Hieronder een artikel dat Martha Nussbaum speciaal schreef naar aanleiding van deze uitzending voor Tegenlicht en het Financieele Dagblad:

National Wealth and Human Development
Martha C. Nussbaum
The University of Chicago

Emergencies often make for bad thinking. The global financial crisis has produced widesprea panic and uncertainty. Everywhere quick fixes are being sought, ways to turn the tide. This instinct for speed is not wrong: economic stimulus packages are an important way to create jobs and regenerate consumer confidence, and they do need to be adopted quickly. But the danger is that leaders will simply charge into action without engaging in deeper reflection about their nation's goals and purposes.

At the same time, then, nations and their leaders should step back and reflect: how did we get into this mess, and where shall we go from here? Some of this rethinking must concern financial policy. But we can't fix what is wrong with our economic systems without thinking about where we ought to be going, without pausing to take stock of what a decent society is and what it does for its people.

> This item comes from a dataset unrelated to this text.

Simulation summary

According to the Bethe-Salpeter equation (on r2SCAN's bands), SrAl2O4 (P21) (gap: HSE06) has a lowest singlet exciton binding energy from the Bethe–Salpeter equation of 0.790 eV, an energy of the first non-dark singlet exciton relative to the lowest singlet of 0.000 meV and a ΔE_ST of 126.7 meV. According to the Bethe-Salpeter equation (on r2SCAN's bands), tetragonal Dy₂Ba₃O₆ (No. 139) (gap: HSE06) has a lowest singlet exciton binding energy from the Bethe–Salpeter equation of 0.639 eV, an energy of the first non-dark singlet exciton relative to the lowest singlet of 460 meV and a ΔE_ST of 12.8 meV. At the the Bethe-Salpeter equation (on r2SCAN's bands) level, InNbO4 (P2/c) shows a lowest singlet exciton binding energy from the Bethe–Salpeter equation of 0.758 eV, an energy offset ΔE of the lowest optically bright exciton from the lowest singlet state of 97 meV, an energy of the first non-dark singlet exciton relative to the lowest singlet of 97 meV, a first bright exciton's total oscillator strength of 0.80 per nm³, a first bright exciton's oscillator strength in its most strongly absorbed polarisation of 2.4 per nm³ and a ΔE_ST of 113.7 meV. According to the Bethe-Salpeter equation (on r2SCAN's bands), orthorhombic GaBi₃O₆ (No. 36) has a lowest singlet exciton binding energy from the Bethe–Salpeter equation of 0.362 eV, an energy offset ΔE of the lowest optically bright exciton from the lowest singlet state of 0.000 meV, an energy of the first non-dark singlet exciton relative to the lowest singlet of 0.000 meV, a first bright exciton's total oscillator strength of 0.15 per nm³, a first bright exciton's oscillator strength in its most strongly absorbed polarisation of 0.5 per nm³ and a ΔE_ST of 175.2 meV. According to the Bethe-Salpeter equation (on r2SCAN's bands), monoclinic Cs₂SiS₃ (No. 12) (gap: HSE06) has a lowest singlet exciton binding energy from the Bethe–Salpeter equation of 1.219 eV, an energy offset ΔE of the lowest optically bright exciton from the lowest singlet state of 732 meV, an energy of the first non-dark singlet exciton relative to the lowest singlet of 555 meV, a first bright exciton's total oscillator strength of 0.44 per nm³, a first bright exciton's oscillator strength in its most strongly absorbed polarisation of 1.3 per nm³ and a ΔE_ST of 179.5 meV. According to the Bethe-Salpeter equation (on r2SCAN's bands), orthorhombic Sn₂SrO₃ (No. 54) (gap: HSE06) has a lowest singlet exciton binding energy from the Bethe–Salpeter equation of 0.583 eV, an energy offset ΔE of the lowest optically bright exciton from the lowest singlet state of 293 meV, an energy of the first non-dark singlet exciton relative to the lowest singlet of 143 meV and a ΔE_ST of 366.0 meV. According to the Bethe-Salpeter equation (on r2SCAN's bands), orthorhombic Ga₄Bi₂O₉ (No. 55) (gap: HSE06) has a lowest singlet exciton binding energy from the Bethe–Salpeter equation of 0.427 eV, an energy offset ΔE of the lowest optically bright exciton from the lowest singlet state of 86 meV, an energy of the first non-dark singlet exciton relative to the lowest singlet of 86 meV, a first bright exciton's total oscillator strength of 0.30 per nm³, a first bright exciton's oscillator strength in its most strongly absorbed polarisation of 0.9 per nm³ and a ΔE_ST of 227.4 meV. At the the Bethe-Salpeter equation (on r2SCAN's bands) level, monoclinic Al₄GeO₈ (No. 12) (gap: HSE06) shows a lowest singlet exciton binding energy from the Bethe–Salpeter equation of 0.869 eV, an energy offset ΔE of the lowest optically bright exciton from the lowest singlet state of 656 meV, an energy of the first non-dark singlet exciton relative to the lowest singlet of 656 meV, a first bright exciton's total oscillator strength of 0.80 per nm³, a first bright exciton's oscillator strength in its most strongly absorbed polarisation of 2.4 per nm³ and a ΔE_ST of 234.4 meV. According to the Bethe-Salpeter equation (on r2SCAN's bands), tetragonal ReNaO₄ (No. 88) (gap: HSE06) has a lowest singlet exciton binding energy from the Bethe–Salpeter equation of 2.189 eV, an energy offset ΔE of the lowest optically bright exciton from the lowest singlet state of 446 meV, an energy of the first non-dark singlet exciton relative to the lowest singlet of 195 meV, a first bright exciton's total oscillator strength of 0.38 per nm³, a first bright exciton's oscillator strength in its most strongly absorbed polarisation of 1.1 per nm³ and a ΔE_ST of 435.2 meV. At the the Bethe-Salpeter equation (on r2SCAN's bands) level, dimorphite (As₄S₃) (No. 62) shows a lowest singlet exciton binding energy from the Bethe–Salpeter equation of 0.627 eV, an energy offset ΔE of the lowest optically bright exciton from the lowest singlet state of 322 meV, an energy of the first non-dark singlet exciton relative to the lowest singlet of 322 meV, a first bright exciton's total oscillator strength of 0.14 per nm³, a first bright exciton's oscillator strength in its most strongly absorbed polarisation of 0.4 per nm³ and a ΔE_ST of 192.3 meV. At the the Bethe-Salpeter equation (on r2SCAN's bands) level, tetragonal Al₂SeS₂ (No. 109) (gap: HSE06) shows a lowest singlet exciton binding energy from the Bethe–Salpeter equation of 0.392 eV, an energy offset ΔE of the lowest optically bright exciton from the lowest singlet state of 0.000 meV, an energy of the first non-dark singlet exciton relative to the lowest singlet of 0.000 meV, a first bright exciton's total oscillator strength of 0.98 per nm³, a first bright exciton's oscillator strength in its most strongly absorbed polarisation of 1.5 per nm³ and a ΔE_ST of 334.3 meV. At the the Bethe-Salpeter equation (on r2SCAN's bands) level, beta-SbBr₃ shows a lowest singlet exciton binding energy from the Bethe–Salpeter equation of 0.622 eV, an energy offset ΔE of the lowest optically bright exciton from the lowest singlet state of 0.000 meV, an energy of the first non-dark singlet exciton relative to the lowest singlet of 0.000 meV, a first bright exciton's total oscillator strength of 0.77 per nm³, a first bright exciton's oscillator strength in its most strongly absorbed polarisation of 2.3 per nm³ and a ΔE_ST of 521.0 meV.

For a long time, a successful nation has been seen as one that fosters economic growth, and increase in GDP per capita has been equated with improved quality of life. This crude measure of a nation's development doesn't tell us much, however, about how people are really doing in the things that matter most to people. It doesn’t even factor in distribution, and so it can give high marks to nations containing enormous inequalities. (South Africa under apartheid used to get high marks in the development literature because there was a lot of wealth there: the trouble was, it improved the lives of only a tiny minority of the nation's people.)

The old approach also fails to examine aspects of the quality of people's lives that are not very well correlated with growth, even when distribution is factored in. There's lots of empirical evidence that promoting growth does not automatically improve people’s health, their education, their opportunities for political participation, or the opportunities of women to protect their bodily integrity from rape and domestic violence. So if we want to ask about how people are doing in an insightful way, we need to determine what they are actually able to do and to be in these all-important areas, and in still others. Instead of asking simply about wealth, or even about the satisfaction of preferences, we should, then, be asking what people are really in a position to achieve, what obstacles stand between them and real opportunity, and what opportunities they are entitled to as a matter of basic justice.

Today a new theoretical paradigm is having increasing influence in both developed and developing nations. Known as the “Human Development” paradigm, and also as the “capabilities approach,” it studies people's real opportunities and substantial freedoms, in these and other areas, insisting that the goals of policy ought to be seen as plural, not commensurable by any single metric, but also as mutually supportive. What the approach asks policy-makers to do is to frame a broad set of central goals, seen as an interlocking set, and then to devise policies that will bring all citizens nearer to the most important of these goals.

My own work on the approach has focused on the issue of justice: Some opportunities, or capabilities, are necessary ingredients of a life worthy of human dignity, I argue, and any nation that wants to claim to be even minimally just must deliver these to all its people. Health, education, and political opportunities are central to my account of the "central human capabilities."

The Human Development approach is the one we need in the current crisis, because governments exist for the sake of people, to promote prosperous, free, and creative lives. So the new approach asks the right, the fundamental question: what choices do people's lives really offer them, and how can these opportunities be improved, in areas of central importance to a life worthy of human dignity? If we don't step back and ask this deep question, we're at risk of adopting a quick fix that will bring people no nearer to the rich and meaningful lives they deserve.